Science Project on How to Float an Egg

The classic egg-floating experiment teaches students about buoyant force.
••• Egg image by Andrei Leczfalvi from

Floating an egg in a beaker of water is a classic science project that illustrates Archimedes' Principle. The buoyant force--the force making the egg float--is equal to the weight of the fluid the object displaces. To make the egg float, you simply make the water "heavier" by increasing its density using a soluble substance such as salt.


You will need eggs, water and salt. Gather a number of beakers large enough--500 mL is good--to hold the water and the eggs. You also need a scale to weigh the eggs and the salt. The number of beakers will depend on how many variables you want to analyze. Three is a good number if you're interested only in the mass of salt needed to float the egg. If you also want to consider water volume, you'll need at least four, but six will give you more data points.


Fill each beaker with enough water to cover an egg. If you are using 500 mL beakers, 300 mL of water will work. If you want to see the effect of water volume on the experiment, fill another set with 200 mL of water. Label the beakers, and make a chart to record data. Weigh each egg and record its weight in the chart with its beaker. Weigh out 5 g of salt, then use a measuring spoon once you know the volume. That way you won't have to weigh out the salt every time.

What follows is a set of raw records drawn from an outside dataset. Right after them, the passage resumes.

Computed values

Q: What does DFT-PBEsol give for Sn₃InO in Pm-3m (-1% biaxial strain in the (001) plane) (remark: without LO-TO splitting)?
A: The maximum zone-center phonon frequency (no LO-TO splitting) is 97 cm⁻¹.

Task: estimate the DFT-PBEsol result for Sr₂PbO₄ in I4/mmm (remark: without LO-TO splitting).
Answer: maximum zone-center phonon frequency (no LO-TO splitting) 637 cm⁻¹

Q: What does DFT-PBEsol give for Y₂GeO₅ in Cmc2₁ (+2% biaxial strain in the (001) plane, other dimensions held) (remark: without LO-TO splitting)?
A: The maximum zone-center phonon frequency (no LO-TO splitting) is 786 cm⁻¹.

Task: estimate the DFT-r2SCAN result for V₂Pd₈NiRu in C2/m (+2.4% uniaxial strain along [010]) (remark: without LO-TO splitting).
Answer: maximum zone-center phonon frequency (no LO-TO splitting) 240 cm⁻¹

Task: estimate the PET-OMat-S (machine-learned potential) result for AgAl₄Si in P4/mmm (remark: without LO-TO splitting).
Answer: maximum zone-center phonon frequency (no LO-TO splitting) 316 cm⁻¹

Q: What does DFT-PBEsol give for ZnSiSb2 in I-42d (+0.5% biaxial strain in the (100) plane) (remark: without LO-TO splitting)?
A: The maximum zone-center phonon frequency (no LO-TO splitting) is 335 cm⁻¹.

Task: estimate the vdW-DF2 result for ZrPtCoAl in F-43m (remark: not the ground state; without LO-TO splitting).
Answer: maximum zone-center phonon frequency (no LO-TO splitting) 224 cm⁻¹

Q: What does DFT-PBEsol give for ordered Al₂Sn₀.₅Si₀.₅Se in I-4 (remark: without LO-TO splitting)?
A: The maximum zone-center phonon frequency (no LO-TO splitting) is 423 cm⁻¹.

Q: What does DFT-r2SCAN give for Ba2ZnH6 in P-3m1 (+1.2% biaxial strain in the (0001) plane) (remark: without LO-TO splitting)?
A: The maximum zone-center phonon frequency (no LO-TO splitting) is 1208 cm⁻¹.

Task: estimate the DFT-r2SCAN result for ordered In₀.₇₅Al₀.₂₅P₀.₇₅Sb₀.₂₅ in Pmm2 (+2% biaxial strain in the (100) plane) (remark: without LO-TO splitting).
Answer: maximum zone-center phonon frequency (no LO-TO splitting) 363 cm⁻¹

Q: What does r2SCAN+D3(BJ) give for Nb₃ZrS₅Te₃ in P3m1 (remark: without LO-TO splitting)?
A: The maximum zone-center phonon frequency (no LO-TO splitting) is 371 cm⁻¹.

Q: What does PET-MAD-S 1.6 (machine-learned potential) give for NaSbTe₂ in R3m (remark: without LO-TO splitting)?
A: The maximum zone-center phonon frequency (no LO-TO splitting) is 163 cm⁻¹.

Q: What does PET-MAD-S 1.6 (machine-learned potential) give for ZnAl₂GeN₄ in I-42m (remark: without LO-TO splitting)?
A: The maximum zone-center phonon frequency (no LO-TO splitting) is 742 cm⁻¹.

Task: estimate the PET-OMAD-S (machine-learned potential) result for Ta₄Nb₄NiPd₃ in I4mm (at 1.5 GPa) (remark: without LO-TO splitting).
Answer: maximum zone-center phonon frequency (no LO-TO splitting) 226 cm⁻¹

Task: estimate the DFT-PBEsol result for InAl5P6 in C222 (remark: without LO-TO splitting).
Answer: maximum zone-center phonon frequency (no LO-TO splitting) 442 cm⁻¹

Task: estimate the DFT-PBEsol result for CaAuSb in P6₃mc (+2.4% uniaxial strain along [1-100]) (remark: without LO-TO splitting).
Answer: maximum zone-center phonon frequency (no LO-TO splitting) 217 cm⁻¹

Q: What does PET-MAD-S 1.6+D3(BJ) (machine-learned potential) give for Sr₂YAgF₈ in I4/mmm (remark: without LO-TO splitting)?
A: The maximum zone-center phonon frequency (no LO-TO splitting) is 425 cm⁻¹.

Q: What does DFT-r2SCAN give for PtPd₂ in P-3m1 (+1% biaxial strain in the (0001) plane) (remark: without LO-TO splitting)?
A: The maximum zone-center phonon frequency (no LO-TO splitting) is 199 cm⁻¹.

Task: estimate the optB86b-vdW result for HBr phase III in Cmc2₁ (at 1.5 GPa) (remark: without LO-TO splitting).
Answer: maximum zone-center phonon frequency (no LO-TO splitting) 2087 cm⁻¹

Q: What does DFT-PBEsol give for Ga₂Al₂NSb₃ in R3m (remark: without LO-TO splitting)?
A: The maximum zone-center phonon frequency (no LO-TO splitting) is 691 cm⁻¹.

Q: What does DFT-HSE06 give for Cs₃AgTe in P6₃/m (-0.5% uniaxial strain along [0001]) (remark: without LO-TO splitting)?
A: The maximum zone-center phonon frequency (no LO-TO splitting) is 136 cm⁻¹.

Q: What does DFT-PBEsol give for ordered Mg₀.₅Cd₀.₅SnAs₂ in I-4 (remark: without LO-TO splitting)?
A: The maximum zone-center phonon frequency (no LO-TO splitting) is 284 cm⁻¹.

Q: What does DFT-PBEsol give for MgZrIrIn in F-43m (-1.5% uniaxial strain along [110]) (remark: without LO-TO splitting)?
A: The maximum zone-center phonon frequency (no LO-TO splitting) is 299 cm⁻¹.

Task: estimate the DFT-PBEsol result for Li2PtH6 in Fm-3m (+2.4% biaxial strain in the (001) plane) (remark: without LO-TO splitting).
Answer: maximum zone-center phonon frequency (no LO-TO splitting) 2132 cm⁻¹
{"formula": "hexagonal diamond (carbon)", "case": "-0.8% equibiaxial strain in (0001)", "experiment": "unstrained C (P63/mmc): volume 5.66 Å³/atom (diffraction)", "xc": "non-SCC DFTB (tight binding)", "cell volume per atom [Å³/atom]": 5.6}
{"formula": "copper bismuth fluoride CuBiF₄", "sg": "No. 166", "xc": "PBE", "cell volume per atom [Å³/atom]": 14.8}
{"formula": "TiSn3O8", "sg": "Immm", "case": "-1.5% uniaxial strain along [100]", "xc": "PET-MAD-S 1.6 (machine-learned potential)", "cell volume per atom [Å³/atom]": 11.6}
{"formula": "rutile SnO2", "sg": "P42/mnm", "experiment": "volume 11.92 Å³/atom (diffraction)", "xc": "LDA", "cell volume per atom [Å³/atom]": 11.7}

First-principles data

Formula; Space group; System; Theory; Remark; Cell volume per atom [A^3/atom]
ordered InSb₀.₇₅P₀.₂₅; P4̄3m; -; DFT-PBEsol; -; 32
Co2 Ir1; P3̄m1; +2.4% uniaxial strain along [0001]; DFT-PBEsol; not the ground state; 12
First-principles data

Cr2F5 (space group C2/c), neutral missing Cr atom (v_Cr) (6-fold site), Cr-rich case, periodic cell with 28 atoms by r²SCAN (remark: doubtful) → E_form 3.61 eV
SnSi5Ge6 (space group Pm), neutral Si vacancy (site 5 of 5), 24-atom cell, from the pure elements by GGA-PBEsol (remark: doubtful: it includes the strain energy of another functional's geometry) → E_form 2.30 eV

Add 5 g of salt at a time to each beaker. Keep a good count of the amount of salt you add. When the eggs become suspended in the middle of the water in one beaker, continue adding salt to the other until the egg floats. Record how much salt you added to each beaker on your chart.


Once you've collected the data, you have to figure out what it means. One way to help with that is to create a hypothesis based on your data, test it and see how close your hypothesis was. Try floating objects other than eggs, and see if you can figure out how much salt it will take to lift it. Try a series of water volumes, such as 250 mL, 350 mL and 450 mL, and see if you can guess what will happen. The point of science is discovery, so what you try to discover after you have conducted the initial experiment is probably the most important part of the project.